How to complete this task.
According to the message about a Yacc grammar for HTML, which part of the work does the grammar's writer say has not been done yet?

━━━━━ Selected excerpt ━━━━━

Re: A Yacc grammar for HTML

Peter Flynn (
Thu, 5 Jan 95 07:04:24 EST

> I just finished cooking up something of a yacc grammar for HTML. It's
> not perfect (and I haven't done the tedious part of hammering out the
> lexical analyzer yet) but I've had a lot of motivation lately to cook
> it up:
> * folks ask me point blank "Is there a lex/yacc description of html"?

Not being a lex/yacc user, can someone fill me in on why this would
be useful? It obviously is, otherwise people wouldn't ask for it, but
I'm curious to know why.

> * folks ask me little syntax questions that can be answered by sgmls
> or the html validation service, but I can't point them to a place
> in the HTML spec that will answer their question. I can point them
> to chapter and verse in the SGML standard, but they probably don't have
> a copy of that.

━━━━━ Data supplied ━━━━━

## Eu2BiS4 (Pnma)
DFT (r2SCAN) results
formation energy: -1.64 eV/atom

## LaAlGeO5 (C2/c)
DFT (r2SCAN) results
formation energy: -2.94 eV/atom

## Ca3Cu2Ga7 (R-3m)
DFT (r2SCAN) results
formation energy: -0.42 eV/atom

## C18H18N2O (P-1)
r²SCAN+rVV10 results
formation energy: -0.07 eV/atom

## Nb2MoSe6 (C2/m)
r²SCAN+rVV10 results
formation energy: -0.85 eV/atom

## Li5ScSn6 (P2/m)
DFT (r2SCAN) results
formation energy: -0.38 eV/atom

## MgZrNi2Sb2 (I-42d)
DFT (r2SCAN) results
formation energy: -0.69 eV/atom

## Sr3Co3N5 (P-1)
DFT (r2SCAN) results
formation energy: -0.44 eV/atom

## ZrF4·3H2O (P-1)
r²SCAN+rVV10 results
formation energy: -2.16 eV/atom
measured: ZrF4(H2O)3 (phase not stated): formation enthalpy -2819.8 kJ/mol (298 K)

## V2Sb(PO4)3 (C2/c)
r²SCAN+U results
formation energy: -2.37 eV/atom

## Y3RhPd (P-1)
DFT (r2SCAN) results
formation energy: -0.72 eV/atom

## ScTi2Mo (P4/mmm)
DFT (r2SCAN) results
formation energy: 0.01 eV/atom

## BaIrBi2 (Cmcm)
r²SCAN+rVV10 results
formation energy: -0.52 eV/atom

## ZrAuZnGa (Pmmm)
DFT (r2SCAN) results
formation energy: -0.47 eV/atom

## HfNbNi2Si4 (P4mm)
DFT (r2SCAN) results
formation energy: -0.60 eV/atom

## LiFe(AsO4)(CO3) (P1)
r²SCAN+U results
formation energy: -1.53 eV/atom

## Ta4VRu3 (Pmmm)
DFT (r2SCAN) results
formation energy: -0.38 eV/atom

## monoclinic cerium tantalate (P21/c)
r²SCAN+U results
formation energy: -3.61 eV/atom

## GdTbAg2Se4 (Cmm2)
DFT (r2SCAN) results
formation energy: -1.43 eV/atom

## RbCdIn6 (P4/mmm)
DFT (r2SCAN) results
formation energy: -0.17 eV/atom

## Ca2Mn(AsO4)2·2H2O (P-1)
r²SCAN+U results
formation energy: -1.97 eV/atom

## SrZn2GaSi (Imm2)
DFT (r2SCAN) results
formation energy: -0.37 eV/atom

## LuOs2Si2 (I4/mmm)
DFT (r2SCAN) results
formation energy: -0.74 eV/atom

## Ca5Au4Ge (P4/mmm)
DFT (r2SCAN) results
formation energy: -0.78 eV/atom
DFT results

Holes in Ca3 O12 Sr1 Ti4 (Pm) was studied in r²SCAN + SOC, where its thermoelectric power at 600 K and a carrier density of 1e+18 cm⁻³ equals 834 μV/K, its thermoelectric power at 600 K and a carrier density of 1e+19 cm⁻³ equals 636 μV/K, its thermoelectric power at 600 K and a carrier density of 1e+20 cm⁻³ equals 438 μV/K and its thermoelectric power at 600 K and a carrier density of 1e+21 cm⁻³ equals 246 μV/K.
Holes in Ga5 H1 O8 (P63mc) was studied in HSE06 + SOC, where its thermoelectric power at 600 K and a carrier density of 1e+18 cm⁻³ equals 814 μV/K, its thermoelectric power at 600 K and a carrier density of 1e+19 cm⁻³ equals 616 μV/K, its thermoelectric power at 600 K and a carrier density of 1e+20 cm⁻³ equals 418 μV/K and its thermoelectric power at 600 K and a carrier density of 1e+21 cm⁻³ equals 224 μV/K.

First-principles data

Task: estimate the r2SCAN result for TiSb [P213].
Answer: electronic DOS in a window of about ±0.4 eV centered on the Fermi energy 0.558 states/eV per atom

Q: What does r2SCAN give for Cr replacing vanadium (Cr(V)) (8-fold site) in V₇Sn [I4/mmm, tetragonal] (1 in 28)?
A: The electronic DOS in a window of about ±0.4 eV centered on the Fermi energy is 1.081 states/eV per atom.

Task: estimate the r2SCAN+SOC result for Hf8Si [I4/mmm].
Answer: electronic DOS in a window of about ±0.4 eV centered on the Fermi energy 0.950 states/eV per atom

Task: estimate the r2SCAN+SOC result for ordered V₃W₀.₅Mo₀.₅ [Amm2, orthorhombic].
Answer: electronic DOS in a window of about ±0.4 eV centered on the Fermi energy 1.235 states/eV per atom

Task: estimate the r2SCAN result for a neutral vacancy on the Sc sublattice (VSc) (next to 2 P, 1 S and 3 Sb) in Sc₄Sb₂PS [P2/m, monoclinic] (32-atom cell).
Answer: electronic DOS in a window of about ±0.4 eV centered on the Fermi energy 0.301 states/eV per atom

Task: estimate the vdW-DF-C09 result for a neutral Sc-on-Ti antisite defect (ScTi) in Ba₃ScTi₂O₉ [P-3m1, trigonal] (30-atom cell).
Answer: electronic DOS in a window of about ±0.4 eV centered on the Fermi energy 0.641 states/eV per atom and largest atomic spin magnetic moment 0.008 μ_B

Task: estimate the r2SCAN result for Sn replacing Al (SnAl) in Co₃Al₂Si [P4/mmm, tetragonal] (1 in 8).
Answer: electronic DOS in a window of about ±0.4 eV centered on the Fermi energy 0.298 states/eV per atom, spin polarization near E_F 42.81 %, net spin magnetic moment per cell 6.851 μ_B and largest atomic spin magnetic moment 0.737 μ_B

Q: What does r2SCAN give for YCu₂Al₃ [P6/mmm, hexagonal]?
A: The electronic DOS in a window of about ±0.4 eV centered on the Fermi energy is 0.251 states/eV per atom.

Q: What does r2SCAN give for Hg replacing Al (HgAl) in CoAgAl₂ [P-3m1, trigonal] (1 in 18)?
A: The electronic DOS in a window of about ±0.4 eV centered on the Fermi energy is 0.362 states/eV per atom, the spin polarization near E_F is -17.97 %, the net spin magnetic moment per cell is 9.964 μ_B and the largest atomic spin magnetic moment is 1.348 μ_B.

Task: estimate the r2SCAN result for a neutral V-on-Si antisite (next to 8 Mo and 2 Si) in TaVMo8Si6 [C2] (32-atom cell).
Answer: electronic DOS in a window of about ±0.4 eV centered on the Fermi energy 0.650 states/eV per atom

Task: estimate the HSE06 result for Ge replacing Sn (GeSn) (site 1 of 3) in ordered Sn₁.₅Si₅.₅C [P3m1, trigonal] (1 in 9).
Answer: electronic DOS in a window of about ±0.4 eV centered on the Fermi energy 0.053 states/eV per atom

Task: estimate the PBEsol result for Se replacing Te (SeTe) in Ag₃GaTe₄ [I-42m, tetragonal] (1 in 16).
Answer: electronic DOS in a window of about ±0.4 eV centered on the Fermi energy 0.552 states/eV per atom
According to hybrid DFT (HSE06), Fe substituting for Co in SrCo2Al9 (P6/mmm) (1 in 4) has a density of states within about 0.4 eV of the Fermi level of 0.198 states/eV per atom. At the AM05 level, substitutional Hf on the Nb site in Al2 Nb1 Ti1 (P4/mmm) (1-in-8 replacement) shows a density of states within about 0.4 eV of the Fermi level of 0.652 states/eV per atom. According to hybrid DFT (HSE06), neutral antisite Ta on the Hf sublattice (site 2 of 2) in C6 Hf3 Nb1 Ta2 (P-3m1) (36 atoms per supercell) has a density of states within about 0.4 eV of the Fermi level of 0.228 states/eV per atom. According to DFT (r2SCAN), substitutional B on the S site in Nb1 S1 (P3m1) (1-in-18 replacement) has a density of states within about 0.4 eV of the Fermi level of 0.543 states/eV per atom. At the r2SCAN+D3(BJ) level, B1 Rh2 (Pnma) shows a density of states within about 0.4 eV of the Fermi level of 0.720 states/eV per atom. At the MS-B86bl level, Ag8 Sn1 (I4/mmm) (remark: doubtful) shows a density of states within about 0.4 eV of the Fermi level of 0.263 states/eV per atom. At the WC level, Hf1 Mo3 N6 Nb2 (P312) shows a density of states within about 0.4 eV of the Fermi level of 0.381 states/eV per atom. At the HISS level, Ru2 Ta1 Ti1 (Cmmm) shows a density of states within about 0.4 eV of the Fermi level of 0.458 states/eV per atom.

━━━━━

Solution for this problem.
Hammering out the lexical analyzer.